What Aswapati sees from here

The canto describes the view from this plane as a panorama of everything.

His sight surpassed creation's head and base; Ablaze the triple heavens revealed their suns, The obscure Abyss exposed its monstrous rule.

He sees the whole World-Stair at once, from the bottom to the top.

He also makes contact with two specific higher planes that Sri Aurobindo names by their own terms:

He scanned the secrets of the Overmind, He bore the rapture of the Oversoul.

The Overmind, in Sri Aurobindo's terminology, is the plane just below the Supermind — a plane of cosmic gods, where the One appears as many supreme Deities each holding part of the Truth. The Oversoul is the universal Soul of which individual souls are aspects. Both are glimpsed here.

But the very top — what Sri Aurobindo calls the Supermind, the plane of full divine consciousness — is approached but not entered.

All but the ultimate Mystery was his field, Almost the Unknowable disclosed its rim.

What this canto is for

Structurally, the canto sets up Book 3 ("The Book of the Divine Mother"). Aswapati has reached the highest plane accessible by ascent. To go further, something must come down to him — and that is what Book 3 is about. He will receive a boon from the Mother that brings the supreme down into the human, and Savitri's birth will be its result.

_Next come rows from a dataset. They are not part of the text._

Si 11.358 0 8.354
Si 0 3.786 8.354
Si 3.786 3.786 8.354
Si 7.572 3.786 8.354
Si 11.358 3.786 8.354
Si 0 7.572 8.354
Si 3.786 7.572 8.354
Si 7.572 7.572 8.354
Si 11.358 7.572 8.354
Si 0 11.358 8.354
Si 3.786 11.358 8.354
Si 7.572 11.358 8.354
Si 11.358 11.358 8.354
Si 1.893 0 9.718
Si 5.679 0 9.727
Si 9.465 0 9.719
Si 13.251 0 9.726
Si 1.893 3.786 9.719
Si 5.679 3.786 9.727
Si 9.465 3.786 9.72
Si 13.251 3.786 9.728
Si 1.893 7.572 9.72
Si 5.679 7.572 9.728
Si 9.465 7.572 9.72
Si 13.252 7.572 9.728
Si 1.893 11.357 9.719
Si 5.679 11.358 9.727
Si 9.465 11.358 9.72
Si 13.251 11.359 9.728
Si 1.893 1.893 11.086
Si 5.678 1.892 11.101
Si 9.465 1.893 11.088
Si 13.252 1.892 11.102
Si 1.893 5.678 11.088
Si 5.678 5.679 11.102
Si 9.465 5.679 11.089
Si 13.252 5.679 11.102
Si 1.893 9.465 11.089
Si 5.678 9.465 11.102
Si 9.465 9.465 11.089
Si 13.252 9.466 11.102
Si 1.893 13.251 11.086
Si 5.678 13.252 11.101
Si 9.465 13.252 11.087
Si 13.252 13.253 11.102
Si 0.01 1.891 12.466
Si 3.776 1.892 12.466
Si 7.579 1.892 12.466
Si 11.35 1.892 12.466
Si 0.009 5.678 12.469
Si 3.777 5.678 12.469
Si 7.579 5.678 12.467
Si 11.351 5.679 12.467
Si 0.009 9.466 12.469
Si 3.777 9.466 12.469
Si 7.579 9.465 12.467
Si 11.351 9.466 12.467
Si 0.011 13.253 12.466
Si 3.776 13.252 12.466
Si 7.579 13.252 12.465
Si 11.351 13.252 12.466
Si 0.018 0 13.841
Si 3.768 0 13.838
Si 7.581 -0.001 13.839
Si 11.342 0 13.84
Si 0.017 3.782 13.839
Si 3.774 3.783 13.84
Si 7.587 3.783 13.839
Si 11.349 3.784 13.839
Si 0.011 7.572 13.84
Si 3.769 7.572 13.841
Si 7.58 7.571 13.839
Si 11.343 7.573 13.839
Si 0.017 11.362 13.839
Si 3.774 11.361 13.84
Si 7.587 11.36 13.838
Si 11.35 11.361 13.839
Si 1.895 0 15.249
Si 5.671 0 15.183
Si 9.46 0 15.238
Si 13.253 0 15.179
Si 1.895 3.78 15.241
Si 5.681 3.781 15.184
Si 9.469 3.782 15.235
Si 13.257 3.781 15.185
Si 1.889 7.572 15.242
Si 5.674 7.572 15.186
Si 9.461 7.572 15.236
Si 13.248 7.572 15.185
Si 1.895 11.364 15.241
Si 5.681 11.362 15.184
Si 9.469 11.363 15.235
Si 13.257 11.363 15.184
Si 5.677 1.888 16.548
Si 13.257 1.885 16.546
Si 5.674 5.674 16.543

The canto closes with Aswapati already partly assumed into the higher consciousness:

A portion of that majesty he was made. At will he lived in the unoblivious Ray.

He has not just visited; he has been transformed. The Aswapati who finishes Book 2 is no longer the human king who began Book 1's Yoga. He has become a vessel.

A scenario to ground "knowledge by identity"

Imagine the difference between describing your hand and being your hand. You can list all the facts about your hand from outside — fingers, bones, blood vessels — and never run out of new ones. But you also know your hand from inside; you don't have to think about whether it is yours. That inside-knowing, applied to everything, is the Greater Knowledge. It is what knowledge would be if there were no division anywhere.

This is impossible to picture from inside ordinary mind, because ordinary mind only knows by separation. But the canto's claim is that the impossibility is an artefact of the plane we are on, not of knowledge itself.

Connections

The Greater Knowledge is the top of The World-Stair reachable by ascent. Beyond it are the Overmind, Oversoul, and Supermind that Book 3 will treat more fully. It is the plane from which Aswapati can finally receive his commission from The Divine Mother. The "knowledge by identity" it describes is the cognitive mode that The Secret Knowledge of Book 1, Canto 4 was a partial preview of.

Open questions

The Overmind and Supermind are the two highest planes in Sri Aurobindo's system and the ones that distinguish his teaching most sharply from earlier yogic traditions. Book 3 develops them further; The Life Divine gives the most systematic account. This article should be revisited once those sources are in raw/ and the Mother's boon in Book 3 has been read.